I am new to this forum...posting for the first time..I have read many posts and finally gathered the strength to voice my problems to all of you...

My husband is an active alcoholic. He has been for the past one and half yrs. we have been married for 3 yrs. He was an alcoholic before marriage too but sober for 2yrs at the time of marriage. He relapsed one year into our marriage.
It was a second marriage for both of us. I was in an messy abusive relationship for 4 yrs before i left , got a divorce and got myself back on my feet and the met my present husband 2 yrs later. we met through a matrimonial website(I am from India!).
he seemed like the ideal guy (almost). He mentioned his alcohol problem in passing..more likea health issue which he recovered from..and I didnt pay much attention back then since he was sober. I had no clue about what an alcoholic is or alcoholism. nor the dangers of it.

i was extremely thankful to god for giving me a second chance at finding happiness. since the relapse things have gone downhill...he has zero control , lies, etc etc....extremely manipulative and very absuvie verbally..It came as a rude shock to me..I was at a total loss..and totally unequipped to deal with this. He wanted that I should learn how to deal with him (an alcoholic. )

I was extremely resentful..having to deal with an abusive husband again was beyond me. there was lot of turmoil. I was not able to conceive either..
thought a kid would make a diff. had 2 IVF cycles too. but at all times he was drinking and of no emotional support. the IVf and his habit was extremely stressful..I was becoming depressed. went to alanon meetings too but somehow not able to completely get the anger out of me. I have changed alot to keep myself calm..yet there are times I get so angry at him.

all the broken promises and the abusive behaviour made me lose all faith and trust in him. Im not sure what I feel about him. His parents feel helpless. He is not ready for rehab...wants me to learn how to treat him properly!...
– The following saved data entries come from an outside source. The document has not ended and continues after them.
Calculations on Ni3S8 (space group R-3, no. 148) with r2SCAN+rVV10 yield an elongation of the Wulff polyhedron of 1, an ECS flatness of 1, a percentage area of the main crystallographic form in the equilibrium habit of 65 %, a weighted surface energy of the Wulff shape of 0.662 J m-2, an energy of formation of a 5 nm nanocrystal of -0.243 eV per atom and a sphericity of the Wulff shape of 0.91.
Experiment gives NbC (Fm-3m) a mean surface energy of 2.35 J/m². With DFT-r2SCAN, we obtain for rock-salt niobium carbide an elongation of the Wulff polyhedron of 1, an ECS flatness of 1, a percentage area of the main crystallographic form in the equilibrium habit of 100 %, a weighted surface energy of the Wulff shape of 1.54 J m-2 and an energy of formation of a 5 nm nanocrystal of -0.475 eV per atom.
{"formula": "copper", "sg": "Fm-3m", "case": "Ga substituting for Cu at an intrinsic stacking fault (ISF) on (111)", "xc": "r2SCAN", "remark": "this method missed its lab check", "change in fault energy per 1% of sites, estimated for a dilute random solid solution [mJ/m²]": -4.8}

Cr2Pd2C, thin film exposing the (10-11) face, about 7 Å thick (on the ordered crystal's own axes), with Fe for the outermost Cr
functional: HSE
remark: doubtful
work function φ: 4.6 eV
Calculated properties

orthorhombic MgSb2 in Immm, (101) face by r²SCAN+rVV10 => work function Φ 3.98 eV
rhombohedral Co3FeTb2 in R-3m, (11-23) face by r2SCAN => work function Φ 3.37 eV
tetragonal Co2FeMn in P4/mmm, (112) face by r2SCAN => work function Φ 4.12 eV
LiAl7Ti8N16 in P-1, (301) surface by r2SCAN => work function Φ 2.82 eV
orthorhombic IrHf6N4 in Cmcm, (013) face by r2SCAN => work function Φ 3.83 eV
monoclinic IrNi3Si4 in P2_1/m, (210) face, no spin by RPBE => work function Φ 4.90 eV
triclinic Nb8Ta7HfC16 in P-1, (312) face by r2SCAN => work function Φ 3.56 eV
tetragonal CoFe3 in P4/mmm, (221) face by RPBE => work function Φ 4.09 eV
monoclinic Sc5GeSe5 in C2/m, (101) face by r2SCAN => work function Φ 3.82 eV
alpha-thallium metal, (20-21) face by r²SCAN+rVV10 => work function Φ 3.73 eV; vs experiment: Tl (P63/mmc): work function = 3.7 eV (average over several experimental determinations)
alpha′-Ag3In in Pm-3m, (110) surface by r2SCAN => work function Φ 4.22 eV
monoclinic CuV2 in P2_1/m, (012) face by r2SCAN => work function Φ 4.21 eV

## hexagonal ScInS2 [P63/mmc], +1% biaxial strain in the (10-10) plane
DFT-PBEsol results
remark: doubtful
effective mass of electrons: 0.39 mₑ

## orthorhombic Al4B3P7 [Imm2]
TASK results
effective mass of electrons: 0.35 mₑ

## rhombohedral ScCuO2
DFT-r2SCAN results
effective mass of electrons: 0.70 mₑ

## C4H9NO4Se [Pc], at 1.5 GPa
r2SCAN+D3(BJ) results
remark: doubtful
effective mass of electrons: 2.12 mₑ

AT this point in life I am not sure I want to continue suffering any more of this..in the last 10 years..I have seen one abusive marriage and now one more..and no drop of joy....or happiness....Iam low in confidence and esteem..
I am going to Alanon..but..its not giving me the peace i need today..and they want me to continue supporting him..the most difficult task

the daily Ups and downs are getting to me. I feel I deserve some level of happiness and I see no light...at times i wonder if god is done testing me...
I have another IVF cycle planned for feb but I dont want to do it..Its too stressful for me even without these problems..but HE wants me to go through..
all I want is to move out of this mess and find some stability in life and some peace. I have accepted that marriage and bliss are not for me...

what I want to know is am I thinking straight?...am i being selfish?..Am I running away from my responsibility as a wife?.I know I need counseling to recover but I cant deal with alcoholism and fear relapse

PLEASE HELP.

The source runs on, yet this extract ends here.